Write the following functions:

group_by_city: accepts the scores_dataset as argument. It should return a dictionary named cities whose keys are names of the cities that the students are from. The value corresponding to a key (city) is the list of names of all students who hail from this city. The order in which names are appended to the list doesn’t matter.
busy_cities: accepts the scores_dataset as argument. It should return a list of cities. Each city in this list has the property that the number of students from this city is greater than or equal to the number of students from every other city in the dataset. Your function should make use of group_by_city. The order in which the cities appended to the list doesn’t matter.
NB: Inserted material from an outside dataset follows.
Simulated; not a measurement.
{"formula": "Ca2NiTaO6", "space_group": "P2_1/m", "property": "magnetic ground state among collinear orders", "method": {"name": "r²SCAN+U (U = 2.4 eV on Ni)", "program": "dft", "known_error": "On oxides and halides with a U in our tests, it told rightly whether a magnet has a net moment or is an antiferromagnet in 158 of 184, missed measured ordered moments by 0.3 μB on average, and gave an order to 10 of 11 that really have none. Its competing phases and elements may have used one too. Put on one zero, their energies agreed within 0.13 meV per atom in nine of ten, but about one magnetic run in fifty ended in another state."}, "notes": ["The moments are spins alone, and a site's is that within a sphere whose radius is about 0.4 of its atom's shortest bond.", "A label such as O2 counts that element's sites, in the structure's order.", "The values with spin–orbit coupling rest on a further run, with no atom moved and the spins started along c. All the others leave it out.", "The polarisation is averaged over about 0.1 eV."], "caution": "Some of these results are doubtful; see the notes after them.", "structure": {"cell": {"a": 5.389, "b": 7.674, "c": 5.543, "beta": 91.02}, "sites": [["Ca", "2e", 0.0096, 0.25, 0.4349], ["Ca", "2e", 0.4821, 0.25, 0.9599], ["Ni", "2a", 0, 0, 0], ["Ta", "2d", 0.5, 0, 0.5], ["O", "2e", 0.5886, 0.25, 0.5265], ["O", "2e", 0.9078, 0.25, 0.0253], ["O", "4f", 0.2115, 0.043, 0.7025], ["O", "4f", 0.2944, 0.046, 0.2104]], "relaxed_in": "r²SCAN+U (U = 2.4 eV on Ni)", "starting_structure": "a calculated one from the Alexandria database"}, "values": {"magnetic_order": "ferromagnetic", "kind_of_order_is_decided_in_this_method": false, "net_moment_μB_per_formula_unit": 1.0, "magnetisation_T": 0.1, "site_moments_μB": {"Ni": 1.28, "O2": -0.21, "O4": -0.04}, "spin_polarisation_at_fermi_level_percent": 100, "whole_band_gap_of_the_insulating_spin_eV": 2.77, "with_spin_orbit": {"sizes_of_spin_moments_μB": {"Ni": 1.27, "O": {"from": 0.01, "to": 0.21}}, "net_spin_moment_μB_per_formula_unit": 1.0}, "without_it_on_the_same_k_points": {"sizes_of_spin_moments_μB": {"Ni": 1.27, "O": {"from": 0.01, "to": 0.21}}, "net_spin_moment_μB_per_formula_unit": 1.0}, "list_of_orders": [{"order": "parallel spins", "energy_meV_per_magnetic_atom": 0}, {"order": "spins opposed in none of the Ni–Ni pairs at 3.84 Å, all at 5.39 Å and all at 5.54 Å", "energy_meV_per_magnetic_atom": 1.1}, {"order": "spins opposed in none of the Ni–Ni pairs at 3.84 Å, none at 5.39 Å and half at 5.54 Å", "energy_meV_per_magnetic_atom": 23}, {"order": "spins opposed in none of the Ni–Ni pairs at 3.84 Å, none at 5.39 Å and all at 5.54 Å", "energy_meV_per_magnetic_atom": 43}, {"order": "spins opposed in all of the Ni–Ni pairs at 3.84 Å, none at 5.39 Å and none at 5.54 Å", "energy_meV_per_magnetic_atom": 94}]}, "ground_state": {"method": "r²SCAN+U", "program": "dft", "energy_above_hull_meV_per_atom": 45}, "notes_on_the_results": {"notes": ["By their coarse meshes of k-points, the list's energies can be several meV off.", "The magnetic order is undecided, since the lowest states are too close to rank with confidence. One of them has opposed spins and no net moment, and the values are for another. The pairs that O bridges at over 140° are Ni–O–Ni at 3.84 Å (150°).", "This is the lowest state found from 14 collinear starts. The list's distances and energies, per Ni, are from rougher runs with fewer k-points, on the structure relaxed from parallel spins. With the full k-points, and relaxed only where that promised a gain, the best other state lies 0.3 meV per Ni higher. The list leaves out further states, from +43 up.", "The electrons with a U may settle in several states, and this is the lowest that a search found in this cell.", "It is a half-metal, with its gap in the minority spin.", "The crystal comes out as a metal with its U, which suits insulators: a U favours moments, and an order of charges or orbitals that would open a gap can be missed."]}}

You do not have to accept input from the user or print the output to the console. You just have to write the definition of both the functions.
Do not try to process the output produced. We randomly sample a few elements from the dictionary or list returned by your function and print that in the desired form.

Solution

Group students by city

A dictionary is a good data structure when we want to separate data into well defined clusters. For example, in this question, we have to group students by the place they belong to. Whatever is the common property becomes the key, city in this case. All objects that share this property are mapped to this key. Since there might be multiple objects sharing the same property, a list is a good choice to store all these objects. In this problem, the dict will look something like this:

cities = {
    'Kanpur': ['Lalit', 'Sapana', 'Anita'],
    'Chennai': ['Karthik', 'Soumya'],
    'Trivandrum': ['George', 'Ankit']
}

Now, let us look at the code. The general structure should be familiar by now:

if an item is not present as a key in the dict, include that as a key
in each iteration of the loop, update the value corresponding to this key

def group_by_city(scores_dataset):
    cities = dict()
    for student in scores_dataset:
        name, city = student['Name'], student['City']
        if city not in cities:
            cities[city] = [ ]
        cities[city].append(name)
    return cities

Identify busy cities

Note the way we have broken down the problem into two parts. In the first part, we grouped students by city. Now, we have to use this grouping and identify busy cities. We could have clubbed both of them together, but that would have made life more difficult for us.

def busy_cities(scores_dataset):
    cities = group_by_city(scores_dataset)
    busy, busy_count = [ ], 0
    for city, from_city in cities.items():
        if len(from_city) > busy_count:
            busy, busy_count = [city], len(from_city)
        elif len(from_city) == busy_count:
            busy.append(city)
    return busy

The basic catch here is that multiple cities could have the same maximum number of occupants. This is the reason we check for the equality in line-7. For example, in the second test case, Bengaluru, Delhi and Nagpur have the same value for the number of students hailing from these cities and this value happens to be maximum across all cities.